» AIM OF THE EXERCISE
Read the passage on becoming a vegetarian, then answer each question briefly.
(a) What position did the writer come to hold at McDonald's?
(b) Which album's liner notes contained the essays and information about vegetarianism that the writer read?
(c) What kind of vegetarian does the writer claim to be now?

» PASSAGE FOR REVIEW
____________________
During that time, society and the way vegetarians are perceived has (somewhat) changed as well. Most people have at least heard of vegetarianism and know what it is. Most restaurants offer some vegetarian options now, where just 18 years ago there were virtually none.
I went through various stages of development: from the know-it-all, to the extremist, to the morally superior, to the quiet vegetarian, to what I am now, a moderate vegetarian.
This is an ode to my journey thus far, and a view into the life of a normal, moderate (not extremist, not wishy-washy) vegetarian.
Video: Amazing Vegetarian Facts
^ Watch the video at YouTube.com ^
In 1996 I was nineteen years old and had graduated high school earlier that year. While attending a few classes at the local university, I got a full-time job flipping burgers at McDonald's. Before long I was the grill manager, in charge of all the food preparation at the restaurant.
I've always been an empathetic person, so when I came across Moby's album "Everything Is Wrong" and read his essays and information about vegetarianism in the liner notes, I was greatly affected by the facts about factory farming that he presented.
That, coupled with my brother's having just "gone vegetarian," and my full-time job scraping animals off the grill (only to toss them in the trash) formed the impetus needed for me to become an instant convert: one day I just "went vegetarian." I've never really looked back until now.
I had no goals in mind, other than not contributing to a system I found to be out of hand. I didn't know I'd be a vegetarian now, 18 years later, but I did know that I didn't want to be part of the dogmatic system that existed at the time (and that I didn't agree with.)
It wasn't difficult once I weighed the pluses and minuses overall. And to be honest, once I stopped eating meat I knew I was on the right path for me.
Back in 1996 vegetarianism was still seen as a wild and insane choice, and there was very little awareness or understanding of it. It was seen as a diet for dirty hippies and others of their ilk, and we were often portrayed as weak and unhealthy. It made me feel like a rebel (which I guess I kind of was.)
____________________
» EXTRACTED INFORMATION
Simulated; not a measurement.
{"formula": "Y6SeS5", "space_group": "C2/m", "property": "band gap", "method": {"name": "HSE06, without phonons or spin–orbit coupling", "program": "dft", "known_error": "In our tests HSE06 closed several narrow gaps, of up to 0.3 eV, and an optical one of 0.75 eV. A zero can also be false where the real crystal has a lower symmetry."}, "notes": ["The calculation keeps the crystal's symmetry, so it could miss a gap that needs orbitals or charges to order, or atoms to pair."], "values": {"band_gap_eV": 0.0}, "structure": {"cell": {"a": 6.819, "b": 11.818, "c": 6.824, "beta": 109.45}, "sites": [["Y", "4i", 0.2537, 0, 0.7367], ["Y", "8j", 0.2405, 0.3288, 0.7339], ["Se", "2a", 0, 0, 0], ["S", "2d", 0, 0.5, 0.5], ["S", "4g", 0, 0.3328, 0], ["S", "4h", 0, 0.1628, 0.5]], "relaxed_in": "r²SCAN", "starting_structure": "a calculated one from the Alexandria database"}, "ground_state": {"method": "r²SCAN", "program": "dft", "energy_above_hull_meV_per_atom": 8, "band_gap_eV": 0.0, "magnetic_order": "none"}, "run_times": {"this_property": ["HSE06 single point with band energies (12 atoms, 4×4×4 k-mesh, bands at 10 k-points): 25 s on 16 vCPUs (AMD EPYC)."]}}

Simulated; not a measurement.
{"formula": "BiCrSe2", "space_group": "R-3m", "property": "Bader charges", "method": {"name": "r²SCAN+rVV10, with Bader's analysis of the density", "program": "our DFT code", "known_error": "In our tests on over 100 crystals, our DFT code's and VASP's mean charges of an element differed by 0.01 e in the median, and by about 0.3 e at most, in perchlorates, where our DFT code's match a calculation with all the electrons."}, "notes": ["A Bader charge is not an oxidation state: in a salt it's usually smaller, and in an alloy it also counts how the atoms share the space.", "Our own script averages the atoms' charges, and gives any maximum of the density on a bond between two like atoms of a non-metal or metalloid to those atoms.", "Electrons between the atoms, as in an electride, count as an atom's unless the density has a maximum there.", "The values leave out spin–orbit coupling.", "The remaining notes are on the crystal's structure and ground state.", "Without a U, r²SCAN+rVV10 can turn an insulating sulfide or selenide with moments into a metal, as r²SCAN did GaV₄S₈ in our tests, though most such metals had no gap in HSE06 either.", "r²SCAN+rVV10 can give a metal moments that are too large, or that the real one lacks, and can choose the wrong order."], "caution": "The crystal's structure or ground state is in some doubt; see the notes after the results.", "structure": {"cell": {"a": 3.628, "c": 25.661}, "sites": [["Bi", "3a", 0, 0, 0], ["Cr", "3b", 0, 0, 0.5], ["Se", "6c", 0, 0, 0.113]], "relaxed_in": "r²SCAN+rVV10", "starting_structure": "a calculated one from the Alexandria database"}, "values": {"mean_charges_e": {"Bi": 0.41, "Cr": 1.26, "Se": -0.84}, "mean_basin_volumes_Å3": {"Bi": 33.4, "Cr": 10.3, "Se": 26.9}}, "ground_state": {"method": "r²SCAN+rVV10", "program": "our DFT code", "energy_above_hull_meV_per_atom": 16, "magnetic_order": "antiferromagnetic", "kind_of_order_is_decided_in_this_method": false}, "notes_on_the_results": {"notes": ["The remaining notes are on the crystal's structure and ground state.", "The magnetic order is undecided, since the lowest states are too close to rank with confidence.", "Spin–orbit coupling takes the ground state's density of states at the Fermi level from 0.14 to 0.19 per eV per atom."]}, "run_times": {"this_property": ["Our DFT code, r²SCAN+rVV10 single point with Bader charges (8 atoms, 1,600 k-points, spin-polarised): 36 s on 16 vCPUs (AMD EPYC)."]}}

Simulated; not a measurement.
{"formula": "Ba6Sb2N", "space_group": "Cmce", "property": "Bader charges", "method": {"name": "r²SCAN+rVV10, with Bader's analysis of the density", "program": "our DFT code", "known_error": "In our tests on over 100 crystals, our DFT code's and VASP's mean charges of an element differed by 0.01 e in the median, and by about 0.3 e at most, in perchlorates, where our DFT code's match a calculation with all the electrons."}, "notes": ["Sites are numbered by element in the order of the structure's list, and are given only where an element's atoms differ by 0.05 e or more.", "A Bader charge is not an oxidation state: in a salt it's usually smaller, and in an alloy it also counts how the atoms share the space.", "Our own script averages the atoms' charges, and gives any maximum of the density on a bond between two like atoms of a non-metal or metalloid to those atoms.", "Electrons between the atoms, as in an electride, count as an atom's unless the density has a maximum there.", "The values leave out spin–orbit coupling."], "caution": "The crystal's structure or ground state is in some doubt; see the notes after the results.", "structure": {"cell": {"a": 11.063, "b": 13.648, "c": 9.682}, "sites": [["Ba", "8f", 0, 0.0745, 0.2839], ["Ba", "16g", 0.1661, 0.1341, 0.9337], ["Sb", "8f", 0, 0.1835, 0.624], ["N", "4a", 0, 0, 0]], "relaxed_in": "r²SCAN+rVV10", "starting_structure": "a calculated one from the Alexandria database"}, "values": {"mean_charges_e": {"Ba": 1.05, "Sb": -1.96, "N": -1.84}, "charges_of_unlike_sites_e": {"Ba1": 0.99, "Ba2": 1.08}, "mean_basin_volumes_Å3": {"Ba": 35.8, "Sb": 57.9, "N": 19.8}, "electrons_outside_the_atoms_per_formula_unit": 0.56}, "ground_state": {"method": "r²SCAN+rVV10", "program": "our DFT code", "energy_above_hull_meV_per_atom": 33, "magnetic_order": "ferromagnetic", "kind_of_order_is_decided_in_this_method": false}, "notes_on_the_results": {"notes": ["The density has maxima away from the nuclei, whose 0.56 electrons per formula unit belong to no atom.", "The basins leave out 4% of the cell, where the density is under 0.001 electrons per bohr³ or belongs to no atom.", "The remaining notes are on the crystal's structure and ground state.", "The crystal's relaxation moved far from the starting structure.", "The crystal's relaxation began in space group P2_1/c with 18 atoms in the primitive cell, and ended within 0.03 Å of the higher symmetry of space group Cmce.", "The magnetic order is undecided, since a rougher run with opposed spins, which are slight within the atomic spheres, ended near or below parallel spins and wasn't followed up. DFT often gives a metal weak moments that the real one lacks, so this one's may not be real."]}, "run_times": {"this_property": ["Our DFT code, r²SCAN+rVV10 single point with Bader charges (18 atoms, 126 k-points, spin-polarised): 12 min on 16 vCPUs (AMD EPYC)."]}}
____________________
» RESPONSE TO THE TASK
(a) Grill manager
(b) Moby's album "Everything Is Wrong"
(c) A moderate vegetarian